It was introduced in the Constitution on October 17, 1949.

The announcement, capping days of uncertainty in Jammu and Kashmir, led to an uproar, in the House and outside it too.

India had failed Kashmir in keeping its promises, PDP chief and former Jammu and Kashmir chief minister Mehbooba Mufi said.

She said the government's unilateral decision "to scrap Article 370" is illegal and unconstitutional.

It will make India an occupational force in Jammu and Kashmir, Mehbooba said on Twitter.

"It will have catastrophic consequences for the subcontinent. GOIs intentions are clear. They want the territory of J&K by terrorising its people. India has failed Kashmir in keeping its promises," Mehbooba, who is under house arrest in Srinagar, said on Twitter.

"Not sure how long I'll be able to communicate. Is this the India we acceded to?" she asked.

National Conference leader Omar Abdullah echoed her outrage, also labelling the government's move "unilateral".

"Government of India (GOI)'s unilateral and shocking decisions today are a total betrayal of the trust that the people of Jammu & Kashmir had reposed in India when the state acceded to it in 1947. The decisions will have far-reaching and dangerous consequences. This is an aggression against people of the State as had been warned by an all-parties meeting in Srinagar yesterday," he said.

The government, he said in a statement, had resorted to "deceit and stealth" to lay the ground for these disastrous decisions.

"Those of us who gave democratic voice to the people of Jammu & Kashmir, are incarcerated as lakhs of armed security personnel have been put on the ground... A long and tough battle lies ahead. We are ready for that," he said.

The mood was triumphant in the BJP quarters.

The government's move on Article 370, said senior party leader Arun Jaitley, is a monumental decision towards national integration. His party colleague Ram Madhav also hailed the decision.

"What a glorious day. Finally the martyrdom of thousands starting with Dr Shyam Prasad Mukherjee for complete integration of J&K into Indian Union is being honoured and the seven decade old demand of the entire nation being realised in front of our eyes; in our lifetime. Ever imagined?" he tweeted moments after Shah's announcement.

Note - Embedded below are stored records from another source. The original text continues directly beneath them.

Computed values

Crystal  System  Functional  Remark  Result
amorphous In-Ga oxide (In:Ga = 3:1)  In atom (bonded to 5 O at 2.03 to 2.25 Å), defect-free, quenched sample 3  DFT (r2SCAN)  such values missed their lab check, which had only other elements; a learned potential made the glass  C_Q (e²qQ/h) of ¹¹⁵In 381 MHz; EFG tensor asymmetry 0.80
amorphous 3:1:2 indium-gallium-zinc oxide  In atom (bonded to 6 O; 3.67 Å from the defect) at an O vacancy (charge +2; the missing O was bonded to 3 In and 1 Zn; nearest metals In at 2.4 Å, In at 2.5 Å, In at 2.6 Å, Zn at 2.8 Å and In at 3.5 Å)  LAK on r²SCAN geometries  such values missed their lab check, which had only other elements; a learned potential made the glass  C_Q (e²qQ/h) of ¹¹⁵In -103 MHz
amorphous InGaZnO4 of low density (5.24 g/cm³)  In atom (with a share of the trapped electrons; neighbours O at 2.14, 2.22 and 2.27 Å; nearest metal Zn at 2.80 Å; 3.99 Å from the defect) at interstitial H (charge -1; as a hydroxyl; nearest metals Ga at 2.3 Å, Zn at 2.6 Å, Ga at 2.7 Å, Ga at 3.0 Å and In at 3.6 Å)  LAK on r²SCAN geometries  such values missed their lab check, which had only other elements; a learned potential made the glass; metals trap two of the electrons, and in HSE06 such forms are almost never as stable as charge +1  C_Q (e²qQ/h) of ¹¹⁵In 398 MHz; EFG tensor asymmetry 0.69
indium gallium oxide (amorphous, 1 In per 1 Ga)  In atom (bonded to 6 O at 2.07 to 2.52 Å), non-defective cell, melt-quench realization 2  LAK on r²SCAN geometries  such values missed their lab check, which had only other elements; a learned potential made the glass  C_Q (e²qQ/h) of ¹¹⁵In 149 MHz
amorphous-phase In₂O₃  In atom (neighbours O at 2.10, 2.15, 2.20, 2.21, 2.22 and 2.23 Å; nearest metal In at 3.20 Å; 2.76 Å from the defect) at interstitial H (charge +1; as a hydroxyl; nearest metals In at 2.5 Å, In at 2.5 Å, In at 2.6 Å, In at 2.7 Å and In at 2.8 Å)  HSE06 on r²SCAN geometries  such values missed their lab check, which had only other elements; a learned potential made the glass  C_Q (e²qQ/h) of ¹¹⁵In -131 MHz; EFG tensor asymmetry 0.44
amorphous 4:1:1 indium-gallium-zinc oxide  In atom (bonded to 5 O; 2.65 Å from the defect) at interstitial H (charge +1; as a hydroxyl; nearest metals Zn at 2.5 Å, In at 2.6 Å, Ga at 2.6 Å, In at 2.7 Å and In at 3.0 Å)  LAK on r²SCAN geometries  such values missed their lab check, which had only other elements; a learned potential made the glass  C_Q (e²qQ/h) of ¹¹⁵In -361 MHz
amorphous 2:1:1 indium-gallium-zinc oxide  In atom (bonded to 5 O at 2.07 to 2.19 Å), non-defective cell, melt-quench realization 5  HSE06 on r²SCAN geometries  such values missed their lab check, which had only other elements; a learned potential made the glass; the sign means little, as η is near 1  C_Q (e²qQ/h) of ¹¹⁵In -216 MHz
indium zinc oxide (amorphous, 1 In per 1 Zn)  In atom (bonded to 5 O; 3.75 Å from the defect) at interstitial H (charge +1; as a hydroxyl; nearest metals Zn at 2.4 Å, Zn at 2.6 Å, In at 2.6 Å, In at 2.8 Å and In at 3.0 Å)  LAK on r²SCAN geometries  such values missed their lab check, which had only other elements; a learned potential made the glass  C_Q (e²qQ/h) of ¹¹⁵In 272 MHz
amorphous 2:2:1 indium-gallium-zinc oxide  In atom (bonded to 6 O; 3.87 Å from the defect) at interstitial H (charge -1; as H on metal; nearest metals In at 1.8 Å, In at 2.0 Å, Ga at 2.8 Å, In at 3.1 Å and Zn at 3.2 Å)  HSE06 on r²SCAN geometries  such values missed their lab check, which had only other elements; a learned potential made the glass; usually not the lowest form at this charge  C_Q (e²qQ/h) of ¹¹⁵In 276 MHz
amorphous 1:3:2 indium-gallium-zinc oxide  In atom (bonded to 5 O; to 6 O without the defect; 2.38 Å from the defect) at an O vacancy (charge +2; the missing O was bonded to 2 In and 1 Ga; nearest metals Ga at 2.0 Å, Ga at 2.4 Å, In at 2.4 Å, In at 3.0 Å and Ga at 3.0 Å)  DFT (r2SCAN)  such values missed their lab check, which had only other elements; a learned potential made the glass; includes a lasting rearrangement of the glass  C_Q (e²qQ/h) of ¹¹⁵In -131 MHz; EFG tensor asymmetry 0.85
amorphous 1:4:1 indium-gallium-zinc oxide  In atom (with a share of the trapped electrons; neighbours O at 2.13, 2.18, 2.20 and 2.26 Å; nearest metal Ga at 2.65 Å; 4.54 Å from the defect) at interstitial H (charge -1; as a hydroxyl; nearest metals Ga at 2.4 Å, In at 2.4 Å, Ga at 2.6 Å, Ga at 2.7 Å and Ga at 3.3 Å)  LAK on r²SCAN geometries  such values missed their lab check, which had only other elements; a learned potential made the glass; metals trap two of the electrons, and in HSE06 such forms are almost never as stable as charge +1; includes a lasting rearrangement of the glass; the sign means little, as η is near 1  C_Q (e²qQ/h) of ¹¹⁵In -266 MHz; EFG tensor asymmetry 0.85
indium gallium oxide (amorphous, 1 In per 2 Ga)  In atom (bonded to 5 O; 2.74 Å from the defect) at an O vacancy holding one H (charge +1; as H on metal; the missing O was bonded to 2 In and 2 Ga; nearest metals Ga at 1.8 Å, Ga at 2.2 Å, In at 2.3 Å, In at 2.7 Å and Ga at 3.5 Å)  HSE06 on r²SCAN geometries  such values missed their lab check, which had only other elements; a learned potential made the glass; includes a lasting rearrangement of the glass  C_Q (e²qQ/h) of ¹¹⁵In 503 MHz
amorphous 5:1:6 indium-gallium-zinc oxide  In atom (bonded to 5 O; to 6 O without the defect; 3.30 Å from the defect) at an O vacancy (charge 0; the missing O was bonded to 2 In and 1 Ga; nearest metals Ga at 1.5 Å, In at 1.8 Å, Zn at 3.2 Å, In at 3.3 Å and Zn at 3.4 Å)  LAK on r²SCAN geometries  such values missed their lab check, which had only other elements; a learned potential made the glass; includes a lasting rearrangement of the glass  C_Q (e²qQ/h) of ¹¹⁵In -288 MHz
indium gallium oxide (amorphous, 2 In per 1 Ga)  In atom (bonded to 6 O at 2.08 to 2.27 Å), non-defective cell, melt-quench realization 1  DFT (r2SCAN)  such values missed their lab check, which had only other elements; a learned potential made the glass; the sign means little, as η is near 1  C_Q (e²qQ/h) of ¹¹⁵In -186 MHz; EFG tensor asymmetry 1
amorphous In-Ga-Zn oxide (In:Ga:Zn = 5:1:3)  In atom (bonded to 5 O; 3.15 Å from the defect) at interstitial H (charge -1; as H on metal; nearest metals Zn at 1.7 Å, In at 1.7 Å, Zn at 2.5 Å, In at 3.1 Å and In at 3.3 Å)  HSE06 on r²SCAN geometries  such values missed their lab check, which had only other elements; a learned potential made the glass; usually not the lowest form at this charge  C_Q (e²qQ/h) of ¹¹⁵In -222 MHz
amorphous 10:1:1 indium-gallium-zinc oxide  In atom (neighbours O at 2.04, 2.05, 2.10, 2.24 and 2.32 Å; nearest metal In at 3.06 Å; 2.05 Å from the defect) at an O vacancy (charge +2; the missing O was bonded to 2 In and 1 Ga; nearest metals In at 2.0 Å, In at 2.2 Å, Ga at 2.3 Å, In at 3.6 Å and Zn at 3.8 Å)  DFT (r2SCAN)  such values missed their lab check, which had only other elements; a learned potential made the glass; includes a lasting rearrangement of the glass  C_Q (e²qQ/h) of ¹¹⁵In -249 MHz; EFG tensor asymmetry 0.63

Party spokesperson Shahnawaz Hussain said the move had opened the path of growth and development for Jammu and Kashmir.

R S S chief Mohan Bhagwat said the government's decisions on Jammu and Kashmir are "brave" and "very necessary" for the interest of the country, including Jammu and Kashmir.

In a joint statement posted on the Twitter handle of the R S S, Bhagwat and his deputy Suresh Joshi said everyone should rise above their interests and political differences, and welcome and support the decision.

Celebrations broke out the Shiv Sena headquarters in Mumbai's Dadar area. Yuva Sena chief Aaditya Thackeray dubbing it as a "moment of pride" and a "historic day" for the country.

The changes that this revocation will bring

August 5, 2019: The Times of India


Article 370 scrapped: What will change in Jammu & Kashmir

NEW DELHI: The government on Monday revoked Article 370 to take away Jammu and Kashmir's special status, and proposed the bifurcation of the state into two union territories — Jammu & Kashmir and Ladakh — a bold and far-reaching decision that seeks to redraw the map and future of a region at the centre of a protracted militancy movement.

Fulfilling an electoral promise of the BJP less than 90 days after the Modi 2.0 government took power, Union home minister Amit Shah announced the decision in the Rajya Sabha, which approved both the resolution and the Jammu and Kashmir Reorganisation Bill.

What will change in J&K with revocation of Article 370:-

* Separate constitution

Earlier, Jammu and Kashmir was the only state in the country with its separate constitution as per the provisions mentioned in Article 370, a 'temporary provision' that grants special autonomous status to Jammu & Kashmir.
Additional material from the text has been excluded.